I asked him about his aspirations for the future.
“My plan is after I graduate high school, go into the military, the Navy, for about four years,” he said. “And then after I get out of the Navy, I’m going to law school to become a lawyer.”
Why did he want to become a lawyer?
“So I could get my people out of trouble,” he said. “There’s a lot of people doing jail time for things they didn’t even do, and they don’t have lawyers to defend them.”
If he was the mayor of Columbus and he wanted to fix such problems, what would he do?
“I don’t think it’s going to be fixed in this city, because the city doesn’t want to be fixed,” he said.
Why does he think that?
“People know killing somebody is wrong,” he said. “People know they’re going to eventually get caught for it. They don’t care.”
“But you sound like you care,” I interjected.
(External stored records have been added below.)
Estimates from a network trained on simulations for possibly hypothetical materials (not first-principles results).

KAuSe5 (space group Ibam), (101) surface by ML-r²SCAN+rVV10 → ionization energy 5.0 eV
Ce2Zn3Ge6 (space group P21/m) by ML-r²SCAN → shear modulus 45 GPa
cubic La2Zr2O7(110) on top of tetragonal Si3Ge(110) [diamond structure (100)] by ML-r²SCAN+rVV10 (remark: this method failed a lab check) → work of separation 1.1 J/m²
Sc6PdAu5 (space group Cmmm) by ML-r²SCAN → plasma frequency 5.0 eV
Al0.3125Ga0.6875As0.0625P0.9375/GaAs on In0.1875Al0.8125As(001) by ML-HSE06 + SOC (remark: this method failed a lab check) → electron barrier from the first layer into the second 0.0 eV
orthorhombic Pd3S(111) on top of tetragonal V8N(210) by ML-r²SCAN+rVV10 (remark: this method failed a lab check) → work of separation 4.8 J/m²
BiSc3O6 (space group Ia-3) by ML-r²SCAN → mean linear thermal expansion at 300 K 9 ppm/K
orthorhombic PtO2(100) deposited on tetragonal ZnF2(100), fit 3 by ML-r²SCAN+rVV10 with HSE06 band edges → valence offset (film less substrate) 2.5 eV
monolayer SnSe on HfTe2 by ML-r²SCAN+rVV10 → unrelaxed work of separation 0.3 J/m²
(101) Cd2GeS4 surface (space group I-42m) by ML-r²SCAN+rVV10 → ionization energy 6.6 eV
KSr2V4Si2N11 (space group P4bm) by ML-r²SCAN → shear modulus 58 GPa
Nb2V5W4 (space group P-1) by ML-r²SCAN → formation energy 0.0 eV per atom
NbMg on amorphous Al2O3 by ML-r²SCAN (remark: a learned potential made the glass; this method failed a lab check) → effective work function 3.4 eV
(1-20) Fe7Co4Zr surface (space group P-1) by ML-r²SCAN → work function 4.5 eV
aluminum boron silicon titanium oxide glass (Al0.35B0.24Si0.21Ti0.2O1.705) by ML-r²SCAN with HSE06's shift (remark: a learned potential made the glass; this method failed a lab check) → predicted Tauc gap 4.5 eV
a-Bi0.9Ga0.1O1.5 on top of GaN by ML-r²SCAN with hybrid band edges (remark: a learned potential made the glass; this method failed a lab check) → electron barrier 0.3 eV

| formula | method | remark | mean coordination number ⟨r⟩ |
|---|---|---|---|
| amorphous Zr63N34Ni3 | ML-DFT (r2SCAN) | a learned potential made the glass | 10.4 |
| a-ZrCoTiMg (atomic ratio Zr:Co:Ti:Mg = 44:32:20:4) | ML-DFT (r2SCAN) | a learned potential made the glass | 12.3 |
| melt-quenched amorphous FeCoAlB (atomic ratio Fe:Co:Al:B = 31:18:5:46) | ML-DFT (r2SCAN) | a learned potential made the glass | 11.3 |
| melt-quenched amorphous BiC (atomic ratio Bi:C = 43:57, 2.441 g/cm3) | ML-r²SCAN+rVV10 | a learned potential made the glass; the potential biases the coordination | 3.7 |
| melt-quenched amorphous SiPN (atomic ratio Si:P:N = 16:71:13, 2.626 g/cm3) | ML-r²SCAN+rVV10 | a learned potential made the glass; the potential biases the coordination | 3.6 |
| melt-quenched amorphous Ca–Zr–Mg–Ge (53 at.% Ca, 36 at.% Zr, 6 at.% Mg and 5 at.% Ge) | ML-DFT (r2SCAN) | a learned potential made the glass | 12.1 |
| a-CoHfP (atomic ratio Co:Hf:P = 57:24:19) | ML-DFT (r2SCAN) | a learned potential made the glass | 11.8 |
| melt-quenched amorphous FeBC (atomic ratio Fe:B:C = 11:69:20, 2.522 g/cm3) | ML-r²SCAN+rVV10 | a learned potential made the glass; the potential biases the coordination | 5.4 |
| a-CoAlB (atomic ratio Co:Al:B = 61:16:23) | ML-DFT (r2SCAN) | a learned potential made the glass | 12.0 |
| melt-quenched amorphous SiTeSe (atomic ratio Si:Te:Se = 15:69:16) | ML-r²SCAN+rVV10 | a learned potential made the glass | 2.4 |
| melt-quenched amorphous SnSbTe (atomic ratio Sn:Sb:Te = 22:14:64) | ML-r²SCAN+rVV10 | a learned potential made the glass | 2.9 |
| melt-quenched amorphous GaSbTeSe (atomic ratio Ga:Sb:Te:Se = 22:19:51:8) | ML-r²SCAN+rVV10 | a learned potential made the glass | 2.9 |
| melt-quenched amorphous NiH (atomic ratio Ni:H = 74:26, 2.712 g/cm3) | ML-r²SCAN+rVV10 | a learned potential made the glass; the potential biases the coordination | 8.3 |
| amorphous Ti73Ca27 | ML-DFT (r2SCAN) | a learned potential made the glass | 11.9 |
| a-TaNiSbB (atomic ratio Ta:Ni:Sb:B = 58:15:17:10) | ML-DFT (r2SCAN) | a learned potential made the glass | 11.1 |
| amorphous C85H15 at 3.125 g/cm³ | ML-r²SCAN+rVV10 | a learned potential made the glass; the potential biases the coordination | 3.8 |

Task: estimate the ML-r²SCAN result for AuAs3O9 (space group P-1, #2).
Answer: predicted derivative of the band gap with respect to ln V -2.36 eV

Q: What does ML-HSE06 give for C22H16CuN10O6 (space group P-1, #2)?
A: The predicted fundamental gap including spin–orbit effects is 3.40 eV.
# Neural-network predictions

ML-r²SCAN+rVV10 with HSE06 band edges run on R-3m Bi2Te2Se(0001) on P-3m1 HfS2(0001), fit 2 finished: valence offset (film less substrate) = 1.30 eV
ML-r²SCAN+rVV10 with HSE06 band edges run on BeTe(110) on top of BaMgF4(010) finished: valence offset (film less substrate) = 6.19 eV
ML-r²SCAN+rVV10 with HSE06 band edges run on Si3Ge(112) [diamond structure (110)] on top of Si(100), coincidence cell 2 finished: valence offset (film less substrate) = 0.17 eV
ML-r²SCAN+rVV10 with HSE06 band edges run on BaSiO3(001) on top of BeO(0001)A finished: valence offset (film less substrate) = 0.25 eV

Si$_{40}$Se$_{60}$ glass (at.%)
functional: ML-r²SCAN+rVV10
remark: a learned potential made the glass
formation energy: -0.34 eV per atom

Ge$_{28}$Si$_{33}$Te$_{39}$ glass
functional: ML-r²SCAN+rVV10
remark: a learned potential made the glass
formation energy: 0.11 eV per atom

## rhombohedral La3BiTe6 in No. 148
ML-HSE06 results
electronic permittivity: 9

## CuScF4·4H2O in P-1
ML-r2SCAN+rVV10 and HSE06 results
electronic permittivity: 2.2

## orthorhombic ordered CdTe0.75S0.25 in No. 31
ML-HSE06 results
electronic permittivity: 6.5

## HgBe3Te4 in I-42m
ML-r2SCAN results
electronic permittivity by r2SCAN: 8

## tetragonal Na3WO4I in No. 129
ML-r2SCAN results
electronic permittivity: 2.8

## orthorhombic Mg2VO4Cl in No. 57
ML-r2SCAN results
electronic permittivity by r2SCAN: 3.2

## SnNbO4F in Cc
ML-r2SCAN results
electronic permittivity by r2SCAN: 4.1

## Cu2InBS4 in I-4
ML-r2SCAN results
electronic permittivity by r2SCAN: 7.8

## Li4TaNb3N8 in P21
ML-HSE06 results
electronic permittivity: 7.9

## Eu2CrO6 in C2/c
ML-r2SCAN results
electronic permittivity: 5.2

## triclinic NbCu4Ni2AuCO11 in No. 2
ML-r2SCAN results
electronic permittivity by r2SCAN: 6.5

## triclinic CoV3(PO4)6 in No. 2
ML-r2SCAN+U and HSE06 results
electronic permittivity: 3.9

## BaNiAl2O5 in C2
ML-r2SCAN results
electronic permittivity: 3.3

## monoclinic Al5As3Te3 in No. 8
ML-HSE06, on the structure from r2SCAN+rVV10 results
electronic permittivity in HSE06: 7.9

## NaGeAs in P63mc
ML-HSE06 results
electronic permittivity: 10

## KTaS5 in P21/c
ML-r2SCANh results
electronic permittivity: 5.0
| formula | symmetry | system | theory | result |
|---|---|---|---|---|
| RbAuO2 | Pmmm | temp. 300 K | ML-r2SCAN | isotopically pure lattice thermal conductivity 9.4 W m⁻¹ K⁻¹ |
| MnFe2F9 | P222 | temp. 300 K | ML-r²SCAN+U | isotopically pure lattice thermal conductivity 2.99 W m⁻¹ K⁻¹ |
| KYS2 | I-42d | temperature: 300 | ML-r²SCAN+rVV10 | isotropic average of the lattice thermal conductivity tensor at room temperature without isotopic disorder (phonon Boltzmann equation, r2SCAN meta-GGA) 1.56 W m⁻¹ K⁻¹ |
| BaSr2ZrO5 | I4/mcm | at 300 K | ML-r²SCAN+U | isotopically pure lattice thermal conductivity 1.83 W m⁻¹ K⁻¹ |
| NaZn4AuSc2O8 | P2_12_12 | temp. 300 K | ML-r2SCAN | isotopically pure lattice thermal conductivity 7.9 W m⁻¹ K⁻¹ |
| TiV3O8 | P1 | temp. 300 K | ML-r²SCAN+U | isotopically pure lattice thermal conductivity 7.9 W m⁻¹ K⁻¹ |
| KSrP | Pnma | at 300 K | ML-r2SCAN | isotopically pure lattice thermal conductivity 1.67 W m⁻¹ K⁻¹ |
| MgLu2S4 | Ccc2 | temp. 300 K | ML-r2SCAN | isotopically pure lattice thermal conductivity 4.9 W m⁻¹ K⁻¹ |
| ScSnSbO6 | P4_2nm | temperature: 300 | ML-r2SCAN | isotropic average of the lattice thermal conductivity tensor at room temperature without isotopic disorder (phonon Boltzmann equation, r2SCAN meta-GGA) 25.5 W m⁻¹ K⁻¹ |
| Ca2ZnMoO6 | I4/m | temp. 300 K | ML-r2SCAN | isotopically pure lattice thermal conductivity 2.45 W m⁻¹ K⁻¹ |
| HfVO4 | I4_1/a | temp. 300 K | ML-r2SCAN | isotopically pure lattice thermal conductivity 7.0 W m⁻¹ K⁻¹ |
| Ba2Ac2Cu4Sn2S11 | I4_1/amd | temp. 300 K | ML-r2SCAN | isotopically pure lattice thermal conductivity 0.75 W m⁻¹ K⁻¹ |
| Sn3N4 | P2_1/c | - | ML-r2SCAN | isotropic average of the lattice thermal conductivity tensor at room temperature without isotopic disorder (phonon Boltzmann equation, r2SCAN meta-GGA) 25.0 W m⁻¹ K⁻¹ |
| BaSnSb2S6 | Pmn2_1 | temp. 300 K | ML-r2SCAN | isotopically pure lattice thermal conductivity 0.87 W m⁻¹ K⁻¹ |
| CdNi2O3 | Cmc2_1 | temperature: 300 | ML-r2SCAN | isotropic average of the lattice thermal conductivity tensor at room temperature without isotopic disorder (phonon Boltzmann equation, r2SCAN meta-GGA) 9.3 W m⁻¹ K⁻¹ |
| Co3Sb4O6F6 | R3 | temp. 300 K | ML-r²SCAN+U | isotopically pure lattice thermal conductivity 1.40 W m⁻¹ K⁻¹ |
| Hf(NO4)F | Pna2_1 | temp. 300 K | ML-r2SCAN | isotopically pure lattice thermal conductivity 1.55 W m⁻¹ K⁻¹ |
| LiMg3VSi3P8 | P-4 | temperature: 300 | ML-r2SCAN | isotropic average of the lattice thermal conductivity tensor at room temperature without isotopic disorder (phonon Boltzmann equation, r2SCAN meta-GGA) 12.9 W m⁻¹ K⁻¹ |
| Sr2BiTaO6 | P2_1 | temperature: 300 | ML-r2SCAN | isotropic average of the lattice thermal conductivity tensor at room temperature without isotopic disorder (phonon Boltzmann equation, r2SCAN meta-GGA) 1.62 W m⁻¹ K⁻¹ |
| K4Sr3Li2Zn3As6 | P-1 | at 300 K | ML-r2SCAN | isotopically pure lattice thermal conductivity 1.27 W m⁻¹ K⁻¹ |
| SeAsS | P-1 | - | ML-r²SCAN+rVV10 | isotropic average of the lattice thermal conductivity tensor at room temperature without isotopic disorder (phonon Boltzmann equation, r2SCAN meta-GGA) 1.38 W m⁻¹ K⁻¹ |
| Cs2Ce2Te5 | P4_2/n | temp. 300 K | ML-r2SCAN | isotopically pure lattice thermal conductivity 0.67 W m⁻¹ K⁻¹ |
| Pd2Mg4O9 | P-3c1 | - | ML-r2SCAN | isotropic average of the lattice thermal conductivity tensor at room temperature without isotopic disorder (phonon Boltzmann equation, r2SCAN meta-GGA) 11.5 W m⁻¹ K⁻¹ |
| CsScGaSbO5 | I4/mmm | temp. 300 K | ML-r2SCAN | isotopically pure lattice thermal conductivity 3.5 W m⁻¹ K⁻¹ |
| Sr2ZnPN | Pca21 | at 300 K | ML-r2SCAN | isotopically pure lattice thermal conductivity 3.8 W m⁻¹ K⁻¹ |
| Ti3In4Au2O15 | C2/c | temp. 300 K | ML-r2SCAN | isotopically pure lattice thermal conductivity 4.1 W m⁻¹ K⁻¹ |
| Cu4Ag2Ge3Se6S3 | Cmc2_1 | temp. 300 K | ML-r²SCAN+rVV10 | isotopically pure lattice thermal conductivity 0.86 W m⁻¹ K⁻¹ |
| Hf3N4 | Cmcm | temperature: 300 | ML-r2SCAN | isotropic average of the lattice thermal conductivity tensor at room temperature without isotopic disorder (phonon Boltzmann equation, r2SCAN meta-GGA) 9.7 W m⁻¹ K⁻¹ |
| LiCoO2 | R-3m | temperature: 300 | ML-r2SCAN | isotropic average of the lattice thermal conductivity tensor at room temperature without isotopic disorder (phonon Boltzmann equation, r2SCAN meta-GGA) 30.4 W m⁻¹ K⁻¹ |
| NiTcO3 | R-3 | at 300 K | ML-r²SCAN+U | isotopically pure lattice thermal conductivity 17.2 W m⁻¹ K⁻¹ |
| Rb3LaAc2S6 | C2/m | temp. 300 K | ML-r²SCAN+rVV10 | isotopically pure lattice thermal conductivity 2.30 W m⁻¹ K⁻¹ |
| AgGa5Se8 | C2 | temp. 300 K | ML-r2SCAN | isotopically pure lattice thermal conductivity 2.88 W m⁻¹ K⁻¹ |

# A fitted model's guesses for real and hypothetical materials

Cu2MnGeSe2S2 (#5); ML-DFT (r2SCAN); band gap pressure coefficient: 42 meV/GPa
K3PtH5 (#127); ML-r²SCAN shifted to the HSE06 gap; photovoltaic efficiency limit of a 0.5 μm film from direct optical transitions: 0.0 %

# Estimates from a network trained on simulations for real and hypothetical materials (not simulated directly)

1. Ni2SiS4 (space group Fd-3m): ML-DFT (r2SCAN) orientation-averaged linear expansion coefficient α(300 K) 8.7 ppm/°C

“Yeah, I care, but at the same time, I don’t,” he said. “... After all the bad things I done did. Karma. What goes around comes around. ... But I care enough to try to make it out of Columbus, start a family, become a lawyer.”
Listening to the young man speak, I couldn’t help but feel that we have all failed him somehow, even those of us who are strangers.
How does a young man grow up in a community and feel so hopeless? How does someone who aspires to be a lawyer get so trapped in a cycle of criminal activity at such a young age?
Denise Wade, day-services coordinator at Project Change, described the program as a recovery support clubhouse that offers substance abuse, psycho-education, anger management groups and other programs for youths struggling with substance abuse.
“We also provide fun, sober, safe, recreational activities for the youth,” she said. The program includes Saturday outings. The group already has gone to the movies, Rigby’s Entertainment Complex in Macon, and Dave & Buster’s in Atlanta. They’re scheduled to go fishing this weekend.
Wade said there are about 16 to 18 youths enrolled in the program. The clubhouse accepts referrals from Muscogee County Juvenile Drug Court and the Department Juvenile Justice, as well as schools, parents, grandparents and other caretakers. They are at-risk youths who just need support as they try to overcome their challenges.
“We have a fine group of young people here that are really trying hard and making an effort to change their lives and do the next right thing,” she said during my visit. “Being drug-free will give them every possible opportunity to do something different with their lives.
“... If it was easy, everybody would do it,” she said. “They’re very courageous young men.”